_What this task involves_
Sort through the listing below and keep each line with the word "elastic". Copy those.

_Extracted material_

Simulation summary

Formula	Case	Functional	Remark	Result
reduced-density amorphous InGaZnO₄ (ρ = 5.53 g cm⁻³)	Zn atom (bonded to 4 O at 1.91 to 2.06 Å), defect-free, quenched sample 4	HSE06 on r2SCAN geometries	such values missed their lab check; a learned potential made the glass	quadrupole coupling C_Q of ⁶⁷Zn -9.7 MHz
amorphous gallium zinc oxide with an atomic Ga:Zn ratio of 2:1	Zn atom (bonded to 5 O; 3.73 Å from the defect) at an O vacancy holding one H (charge -1; as H on metal; the missing O was bonded to 2 Ga and 1 Zn; nearest metals Ga at 1.3 Å, Ga at 2.0 Å, Zn at 2.1 Å, Ga at 3.1 Å and Ga at 3.3 Å)	HSE06 on r2SCAN geometries	such values missed their lab check; a learned potential made the glass; metals trap two of the electrons, and in HSE06 such forms are almost never as stable as charge +1	quadrupole coupling C_Q of ⁶⁷Zn 25.8 MHz
amorphous indium gallium zinc oxide with an atomic ratio of In:Ga:Zn = 1:1:4	Zn atom (bonded to 4 O; 2.65 Å from the defect) at interstitial H (charge +1; as a hydroxyl; nearest metals In at 2.5 Å, Zn at 2.5 Å, Zn at 2.5 Å, Zn at 2.7 Å and In at 2.8 Å)	DFT (r2SCAN)	such values missed their lab check; a learned potential made the glass; includes a lasting rearrangement of the glass	quadrupole coupling C_Q of ⁶⁷Zn 22.3 MHz; field-gradient asymmetry η 0.69
amorphous In-Zn oxide (In:Zn = 1:3)	Zn atom (bonded to 4 O at 1.89 to 2.04 Å), defect-free, quenched sample 2	LAK on r2SCAN geometries	such values missed their lab check; a learned potential made the glass	quadrupole coupling C_Q of ⁶⁷Zn -22.9 MHz
amorphous indium gallium zinc oxide with an atomic ratio of In:Ga:Zn = 5:1:6	Zn atom (bonded to 4 O; 3.18 Å from the defect) at interstitial H (charge -1; as a hydroxyl; nearest metals In at 2.5 Å, In at 2.6 Å, Zn at 2.6 Å, Zn at 2.7 Å and In at 2.9 Å)	LAK on r2SCAN geometries	such values missed their lab check; a learned potential made the glass; it may ionize in a larger cell; metals trap two of the electrons, and in HSE06 such forms are almost never as stable as charge +1; includes a lasting rearrangement of the glass; the sign means little, as η is near 1	quadrupole coupling C_Q of ⁶⁷Zn -27.6 MHz
amorphous indium gallium zinc oxide with an atomic ratio of In:Ga:Zn = 1:1:2	Zn atom (bonded to 4 O; 3.18 Å from the defect) at an O vacancy (charge +2; the missing O was bonded to 2 In and 2 Zn; nearest metals Zn at 1.7 Å, In at 2.6 Å, Ga at 3.0 Å, Zn at 3.1 Å and Zn at 3.2 Å)	LAK on r2SCAN geometries	such values missed their lab check; a learned potential made the glass; includes a lasting rearrangement of the glass	quadrupole coupling C_Q of ⁶⁷Zn -28.8 MHz
amorphous indium gallium zinc oxide with an atomic ratio of In:Ga:Zn = 1:3:6	Zn atom (bonded to 4 O; to 5 O without the defect; 3.12 Å from the defect) at an O vacancy holding one H (charge -1; as H on metal; the missing O was bonded to 1 In, 1 Ga and 1 Zn; nearest metals Ga at 2.1 Å, Zn at 2.3 Å, Zn at 3.1 Å, In at 3.4 Å and Zn at 3.5 Å)	HSE06 on r2SCAN geometries	such values missed their lab check; a learned potential made the glass; it may ionize in a larger cell; metals trap two of the electrons, and in HSE06 such forms are almost never as stable as charge +1	quadrupole coupling C_Q of ⁶⁷Zn 18.8 MHz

Simulation summary

crystal, space group, system, theory, calculated band gap [eV]
Pb4S3Se, P2_1/m, "(100) surface, film 7.9 angstroms in thickness", DFT-LDA, 1.12
Mg4Pt2PdAg, R-3m, "(11-20) surface, film 11.2 angstroms in thickness", vdW-DF2, 0.00
Mo2RhNi, I4/mmm, -, DFT-LDA, 0.00
ZrTiSe2Te2, P2/m, -, HSE06+D3(BJ), 0.00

Computed values

Task: estimate the DFT-PBEsol result for BaSrIrBiO6 (P1, triclinic).
Answer: mean distance from Sr to its 12 nearest neighbours 2.972 Å

Task: estimate the DFT (r2SCAN) result for ordered Sr0.5Ca1.5ScAg4Ge3 (Fmm2, orthorhombic).
Answer: mean distance from Sr to its 12 nearest neighbours 3.339 Å

Q: What does DFT-PBEsol give for ordered Ba0.5Sr0.5AuSn (Imm2, orthorhombic)?
A: The mean distance from Sr to its 12 nearest neighbours is 3.520 Å.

Calculated properties

## ScY<sub>2</sub>GaN<sub>4</sub> (space group #166)
PBEsol results
elastic constant C<sub>13</sub>: 97.91 GPa
elastic constant C<sub>33</sub>: 362.8 GPa
elastic constant C<sub>44</sub>: 85.42 GPa
Poisson's ratio (Hill): 0.299
longitudinal sound speed in the polycrystalline material: 7.167 km/s
v<sub>t</sub> (polycrystal): 3.834 km/s

## spinel lithium orthomolybdate
PET-OMAD-S (machine-learned potential) results
Voigt–Reuss–Hill shear modulus: 44.21 GPa
VRH-averaged elastic modulus E: 112.0 GPa
elastic constant C<sub>11</sub>: 119.2 GPa
elastic constant C<sub>12</sub>: 60.53 GPa
elastic constant C<sub>44</sub>: 58.18 GPa
Poisson's ratio (Hill): 0.267

## AgCuIn<sub>3</sub> (space group #156)
AM05 results
calculated energy band gap: 0.00 eV

## GaBP<sub>2</sub> (space group #160)
optB88-vdW results
harmonic average of the effective mass of holes over crystal directions: 0.265 m₀

## Hf<sub>2</sub>TiNbN<sub>4</sub> (space group #119)
PBEsol results
minimum optical phonon frequency ω<sub>min</sub> at the Γ point (imaginary modes negative): 141.2 cm^-1

## Cd<sub>3</sub>Pb (space group #221)
PBEsol results
remark: doubtful: the cell and its end members may not have kept one structure
alloy formation energy referenced to the Fm-3m phases of lead and cadmium: 49.33 meV per atom

## epsilon-iron monosilicide, at 12 GPa
PBEsol results
cell volume per atom: 10.2 Å³ per atom

## chalcopyrite LiGaTe2 (space group I-42d)
r2SCAN results
harmonic average of the effective mass of holes over crystal directions: 0.373 m₀

## LaSF (space group P4/nmm), +3% biaxial strain in the (001) plane
PET-MAD-S 1.6 (machine-learned potential) results
energy difference ΔE with respect to the unstrained lattice: 14.41 meV per atom
mean in-plane stress (negative in compression): 3.736 GPa

## CsCl-type IrGa
r2SCAN results
ΔH<sub>f</sub>: -0.44 eV per atom
measured: formation enthalpy = -86.6 kJ/mol (give or take 0.019, by direct synthesis calorimetry)

## L12 ScAl3 (space group Pm-3m), -1.5% biaxial strain in the (110) plane
PBEsol results
cell volume per atom: 16.5 Å³ per atom

## double perovskite barium indium niobate
r2SCAN results
ΔH<sub>f</sub>: -2.95 eV per atom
Simulation summary

[DFT-PBEsol] diamond-cubic Ge: average volume per atom = 23 Å3/atom [expt.: volume = 22.64 Å³/atom (298 K, diffraction)]
[DFT-r2SCAN] La2PtAuAl6 (Cm), at 2 GPa (remark: doubtful): density of states within about 0.2 eV of the Fermi energy = 0.341 states/eV per atom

_Answer to the problem_
elastic constant C<sub>13</sub>: 97.91 GPa
elastic constant C<sub>33</sub>: 362.8 GPa
elastic constant C<sub>44</sub>: 85.42 GPa
VRH-averaged elastic modulus E: 112.0 GPa
elastic constant C<sub>11</sub>: 119.2 GPa
elastic constant C<sub>12</sub>: 60.53 GPa
elastic constant C<sub>44</sub>: 58.18 GPa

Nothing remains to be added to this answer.